Some
bad and ugly things about
2003 Microsoft Office Project Server unleashed
The idea of
working with your project team with a web-based
tool is great, but the interface for 2003
Microsoft Office Project
Server unleashed (Project Web Access), to be polite needs
a lot of work.
In fact, triple the time you think it will take
the time to perform an activity with this
system. If you
think it is going to take your team members 10
minutes a day to update their assignments up
that estimate to 30 minutes when you account for
the poorly designed and written interface. The
cost of a PWA license is cheap at around $150 each, but
if you are going to ask your 200 team members to
spend 20 to 30 minutes to do what should only
take 10 minutes you have just incurred a lot of
long term cost you might not have considered.
Productivity? Compliance?
You are going to have issues and resistance to
this system, that we think is purely a function
of a poor interface. We have worked with
hundreds and hundreds team members who have been
asked to update their assignments in PWA. Never
once have we had a single one of them say
something even close to, "This is going to make
my job easier."
For a long time we thought the
general bad attitude we faced was a function of
entering data into a time sheet. Who like
entering their time every day anyway!
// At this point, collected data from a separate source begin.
{"compound": "H-covered 4H-SiC(000-1)", "system": "neutral As atom on Si's site, 0.98 nm² cell", "method": "r2SCAN+rVV10", "remark": "a state is metallic, and so sensitive to the k-mesh; a structure isn't fully relaxed", "mean length of the As atom's bonds to the host (in the second atomic layer) [Å]": 1.92}
{"compound": "biaxially strained (+1.5%) clean Si(001)-(2×1)", "system": "reaction As (adatom) + Si (top layer) → As (top layer) + Si (adatom) (incorporation of an adatom), in-plane supercell area 2.44 nm²", "method": "r2SCAN+rVV10", "mean length of the As atom's bonds to the host (as an adatom) [Å]": 2.40, "mean length of the As atom's bonds to the host (in the top layer) [Å]": 2.43}
{"compound": "biaxially strained (−3.0%) clean Ge(001)-(2×1)", "system": "neutral As atom on Ge's site, in-plane supercell area 1.20 nm²", "method": "r2SCAN+rVV10", "mean length of the As atom's bonds to the host (in the top atomic layer) [Å]": 2.50, "mean length of the As atom's bonds to the host (in the second atomic layer) [Å]": 2.48, "mean length of the As atom's bonds to the host (in the third atomic layer (between the dimer rows)) [Å]": 2.48, "mean length of the As atom's bonds to the host (in the third atomic layer (under a dimer row)) [Å]": 2.46, "mean length of the As atom's bonds to the host (in the fourth atomic layer (between the dimer rows)) [Å]": 2.49, "mean length of the As atom's bonds to the host (in the fourth atomic layer (under a dimer row)) [Å]": 2.45}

{"formula": "orthorhombic IrCo3", "sg": "Imm2, No. 44", "xc": "MACE-MPA-0 (machine-learned potential)", "alloy formation energy referenced to the P63/mmc phases of cobalt and iridium [meV per atom]": 2.427}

First-principles data

According to DFT-r2SCAN, a film of Rh₃Ta on amorphous alumina (remark: a learned potential made the glass; this method failed a lab check: effective work function on HfO₂) has an effective metal work function of 4.56 eV.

Calculated properties

mBEEF gives Si5C3 (space group R3m) (remark: doubtful: it includes the strain energy of another functional's geometry) a ΔE_f of 0.22 eV/atom.
rVV10 gives 6H-CdI2 (space group P3m1) a lowest zone-center optical phonon frequency (negative if imaginary) of 15.35 1/cm.
DFT-PBEsol predicts that ScAlB4 (space group Pmmm) has an incompressibility of 202 GPa.
vdW-DF-C09 gives Ni3Pd (space group I4/mmm) (using the Pt3Pd cell parameters) a net spin moment of 0.63 μB per atom. When unstrained Ni0.75Pd0.25 (alloy, Fm-3m) is measured, the saturation moment per atom is 0.59 μB.
DFT-HSE06 predicts that Rb2CuAgZn2Se4 (space group C2/m) has a crystal density of 4.714 g cm⁻³, an average nearest-neighbor distance ⟨d_NN⟩ of 2.644 Å, a unit-cell parameter a of 14.07 Å, a b-axis lattice constant of 6.161 Å, a unit cell dimension c of 6.413 Å and a lattice angle β of the conventional cell of 91.18 degrees.
rev-vdW-DF2 predicts that 2H-MoTe2 (space group P63/mmc) (-1% uniaxial strain along [11-20]) has a mean atomic volume of 25.5 Å³/atom. Experiment gives unstrained MoTe2 (P63/mmc) a volume of 24.96 Å³/atom (diffraction).
DFT-PBEsol predicts that CaOs2Al3 (space group P4/mmm) has a mean density of states in a window of roughly ±0.2 eV centred on E_F of 0.696 states/eV per atom, an isotropic shear modulus μ (Hill approximation) of 70.54 GPa, a Young's modulus (Voigt–Reuss–Hill average) of 176.8 GPa, a second-order elastic constant C11 of 203.6 GPa, a second-order elastic constant C12 of 95.38 GPa and a second-order elastic constant C13 of 85.98 GPa.
DFT-HSE06 gives Sr3Sb2O8 (space group R-3m) a ΔE_f of -2.17 eV/atom.
PBEsol+SOC gives Ti2RuAgAl2 (space group P-6m2) a mean density of states in a window of roughly ±0.2 eV centred on E_F of 0.605 states/eV per atom.
DFT-r2SCAN gives NbCoSi (space group F-43m) (+4.5% axial strain along [111] at fixed cross-section) an average nearest-neighbor distance ⟨d_NN⟩ of 2.436 Å, a shortest Si–neighbor distance in the first coordination shell of 2.433 Å and a largest Si–ligand distance in the first coordination shell of 2.537 Å.
EV93 gives Cd2MgSeTe2 (space group P3m1) (remark: doubtful) an orientationally averaged electronic relative permittivity ε_r,∞ of 6.279 and a mean long-wavelength refractive index of 2.506.
MACE-MPA-0 (machine-learned potential) gives LiTlS (space group P3m1) (remark: without LO-TO splitting) a highest optical phonon frequency at Γ of 355 1/cm.
DFT-r2SCAN predicts that MgZn3SeSTe2 (space group Pm) has a lowest zone-center optical phonon frequency (negative if imaginary) of 46.46 1/cm.
DFT-PBEsol predicts that NaO (space group P63/mmc) has a calculated band gap E_g of 1.77 eV.
DFT-r2SCAN gives BaMgAsF (space group P4/nmm) (using the BaMgPF cell parameters) (remark: without LO-TO splitting) a highest optical phonon frequency at Γ of 336 1/cm.
SevenNet-l3i5 (machine-learned potential) predicts that Ca4N2ClI (space group R-3m) (+1.2% isotropic strain within the (11-20) plane) (remark: without LO-TO splitting) has a highest optical phonon frequency at Γ of 398 1/cm.
PET-OMAD-S (machine-learned potential) predicts that LaAl2SiSn (space group P3m1) has an isotropic shear modulus μ (Hill approximation) of 19.22 GPa, a Young's modulus (Voigt–Reuss–Hill average) of 52.49 GPa, a second-order elastic constant C11 of 89.50 GPa, a second-order elastic constant C12 of 47.31 GPa, a second-order elastic constant C13 of 55.63 GPa and a second-order elastic constant C33 of 90.73 GPa.
MVS gives RbCsO (space group F-43m) a CBM effective mass of 0.38 m₀.
DFT-PBEsol gives Ta2Sn (space group I4/mmm) a mean atomic volume of 18.6 Å³/atom.
HSEsol predicts that MgCd5ZnTe7 (space group R3m) has a calculated band gap E_g of 1.53 eV.
SCAN+rVV10 predicts that LaPd2Al (space group R-3m) has a mean atomic volume of 20.5 Å³/atom.
DFT-r2SCAN gives double perovskite Ba2ScNbO6 (space group Fm-3m) a mean atomic volume of 14.0 Å³/atom.
LAK gives Hf2Sn2PtS10 (space group P-3m1) a calculated lowest direct bandgap of 1.858 eV.
DFT-PBEsol gives LiCuGa2SeS3 (space group P1) an incompressibility of 62 GPa.
DFT-r2SCAN predicts that Sr2CaSbBr2Cl (space group P4/mmm) has an orientationally averaged electronic relative permittivity ε_r,∞ of 4.224 and a mean long-wavelength refractive index of 2.055.
DFT-HSE06 gives LaCuSnS3 (space group Ama2) (using the YCuSnS3 cell parameters) (remark: doubtful: a control may not isolate what it is meant to, or may not be quite as described) a calculated band gap E_g of 1.75 eV.
DFT-r2SCAN gives MgBeSe2 (space group I-42d) (remark: without LO-TO splitting) a highest optical phonon frequency at Γ of 499 1/cm.
WC gives K2LaYO4 (space group P2/m) a mean atomic volume of 16.9 Å³/atom.
PET-OMAD-S (machine-learned potential) gives BaAgBi (space group P63/mmc) a mean atomic volume of 32.1 Å³/atom. Measurements on BaAgBi (P63/mmc) find a volume of 32.39 Å³/atom (diffraction).
HSEsol gives ZrSi (space group F-43m) (remark: doubtful: it includes the strain energy of another functional's geometry) an energy per atom referenced to the Cmcm structure of 1537 meV/atom.
DFT-r2SCAN gives HfTiIr2Zn2Ga2 (space group P-4m2) a mean atomic volume of 15.0 Å³/atom.
DFT-PBEsol predicts that L21 ZrPd2In has a lowest zone-center optical phonon frequency (negative if imaginary) of 83.11 1/cm.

LuNbSi [P4/nmm] | HISS | density of states within about 0.2 eV of the Fermi level 0.808 states/eV per atom
Ba3ZrAl2O9 [P-3m1] | MACE-MPA-0 (machine-learned potential) | bulk modulus 132 GPa
Zn₃K₆O [C2/m, monoclinic], on the lattice of K6Hg3O | DFT-PBEsol (remark: without LO-TO splitting) | highest zone-center phonon 271 cm-1
BiRb₂SbO₄ [C2, monoclinic] | vdW-DF-cx (remark: doubtful: it relaxed to a cell whose proportions differ from the given one's by over 8%) | volume 20.2 Å³/atom
AlIn₂Sb₃ [P3m1, trigonal], on the lattice of In2GaSb3 | DFT (r2SCAN) | lowest optical phonon at the zone centre (negative if imaginary) 25.27 cm⁻¹
ordered MgTe₀.₅Se₀.₅ [P4/nmm, tetragonal], 4 + 4 superlattice | MS-PBEl | formation energy -1.04 eV/atom
AuCa₄ [Pm3̄m, cubic] | DFT (LDA) | density of states within about 0.2 eV of the Fermi level 1.025 states/eV per atom
CdScGaSe2Te2 [C2] | hybrid DFT (HSE06) | theoretical smallest direct gap 2.417 eV
Sr4Ti3O10 [I4/mmm], +1.6% biaxial strain in the (110) plane | DFT (r2SCAN) | strain normal to the (110) plane -0.937 %
Lu₂SrO₄ [Cmcm, orthorhombic] | DFT (r2SCAN) | volume 14.1 Å³/atom
MgH2CdO2Cl2 [P3m1] | hybrid DFT (HSE06) | formation energy -1.52 eV/atom
Pt₂TaSSe₅ [P3m1, trigonal], +0.8% biaxial strain in the (0001) plane | HSE12+SOC | theoretical band gap 0.00 eV
RhCa₂N₂ [I4/mmm, tetragonal] | SevenNet-l3i5 (machine-learned potential) | bulk modulus 77 GPa
TiW2N3 [R32] | hybrid DFT (HSE06) | theoretical band gap 0.00 eV
Al₂NiCo₅ [I4/mmm, tetragonal] | MEAM (force field) | elastic Debye temperature 569.0 K
BaMgGe [P4/nmm] | SevenNet-l3i5 (machine-learned potential) | volume 30.0 Å³/atom [observed: volume 28.42 Å³/atom (diffraction)]
Ba2NiCu [R3m] | SevenNet-0 (machine-learned potential) (remark: without LO-TO splitting) | highest zone-center phonon 130 cm-1
AgTaCu2 [P-6m2] | PET-OMAD-S (machine-learned potential) (remark: without LO-TO splitting) | highest zone-center phonon 228 cm-1
Ba2GaO3Br [P4/nmm] | GAM (remark: doubtful: it includes the strain energy of another functional's geometry) | formation energy -2.07 eV/atom
Sn2PtSe6 [P-31m] | MN15-L | theoretical band gap 1.16 eV
MoLa₆O₁₂ [R3̄, rhombohedral], at 4 GPa | DFT (r2SCAN) | change in volume -2.834 %
KLiSO₄ [I4̄, tetragonal], on the lattice of LiAgSO4 | r2SCAN+D3(BJ) | lowest optical phonon at the zone centre (negative if imaginary) -96.45 cm⁻¹ | mean electronic relative permittivity 2.158 | long-wavelength refractive index (mean over directions) 1.469 | birefringence (extraordinary less ordinary index) -0.003 [observed: unstrained KLiSO4 (II, P63): size of the birefringence 0.0006 (at 546.1 nm); unstrained KLiSO4 (hexagonal, P63): refractive index 1.4717 (at 589 nm, along c)]
Na4H4TeS3 [Cm] | DFT-PBEsol (remark: doubtful) | mean electronic relative permittivity 6.169 | long-wavelength refractive index (mean over directions) 2.484
ordered CaPd₂Si₀.₅Ge₀.₅Bi [Amm2, orthorhombic] | DFT-PBEsol | lowest optical phonon at the zone centre (negative if imaginary) -34.19 cm⁻¹
Cu2Ag [Cmcm], on the lattice of Cu2In | r2SCAN+SOC | density of states within about 0.2 eV of the Fermi level 0.309 states/eV per atom
AuLiC₂ [P6̄m2, hexagonal] | hybrid DFT (HSE06) | volume 16.7 Å³/atom
MoTaSi₂C₄ [P3m1, trigonal], at 4 GPa | TASK | theoretical band gap 0.00 eV
InSrBa₂ [P4/mmm, tetragonal] | DFT (r2SCAN) | theoretical band gap 0.00 eV
Sn₂CuCo [P3̄m1, trigonal] | hybrid DFT (HSE06) (remark: without LO-TO splitting) | highest zone-center phonon 248 cm-1
SrCuO2 [Cmcm], +1.2% shear strain between [010] and [001] | PET-OMat-S (machine-learned potential) | lowest optical phonon at the zone centre (negative if imaginary) 82.67 cm⁻¹
CaCu2Al3 [P6/mmm] | PET-OMAD-S (machine-learned potential) | formation energy -0.32 eV/atom
ordered TiS₀.₅Se₀.₅Te [R3m, rhombohedral] | r2SCAN+rVV10 | theoretical band gap 0.34 eV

heat-carrying modes at 300 K from the Boltzmann transport equation with r2SCAN and an altered atomic mass for one element 22.0 %, phonon MFP at 50% κ_L accumulation at 300 K from the r2SCAN BTE with the atomic mass of one element modified 56.4 nm, lattice thermal conductivity along the a axis at 300 K from the Boltzmann transport equation in r2SCAN with the atomic mass of one element changed 1.97 W/m·K, b-direction κ_ph at 300 K from the Peierls–Boltzmann equation at the r²SCAN level, with one element assigned a different atomic mass 1.97 W/m·K, c-axis lattice thermal conductivity at 300 K from the Boltzmann transport equation in r2SCAN with the atomic mass of one element altered 1.59 W/m·K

Then one day we decided to
just take an honest look at PWA. The colors are
pretty but the interface and most of the
functionally is funky and cumbersome to be polite.
The primary problem with
the interface is the small space provided to
view and work with data.
The screen below is of the
Project Center which provides a view of
enterprise projects as one line records. (That's
right, nothing else really, just a list of projects that
you can sort and filter.) With the average
screen resolution you are looking at only being
able to view maybe 10 projects at a time. That's
it.
In some areas of PWA it is
a little better, and in other areas much worse. The
viewing space is not consistent across the PWA
pages nor the data being viewed.

If you are a Project Server
Administrator much of your business and
technical administration is performed in the
Project Web Access Admin page. For example, as
part of the security model you will need to
determine the
organizational permissions for users. The next
screen is all Microsoft gives you to work with.
You can view four or five items at a time.

In the next screen capture
we scrolled the entire content in this tiny
window with Snagit to show how much is really there.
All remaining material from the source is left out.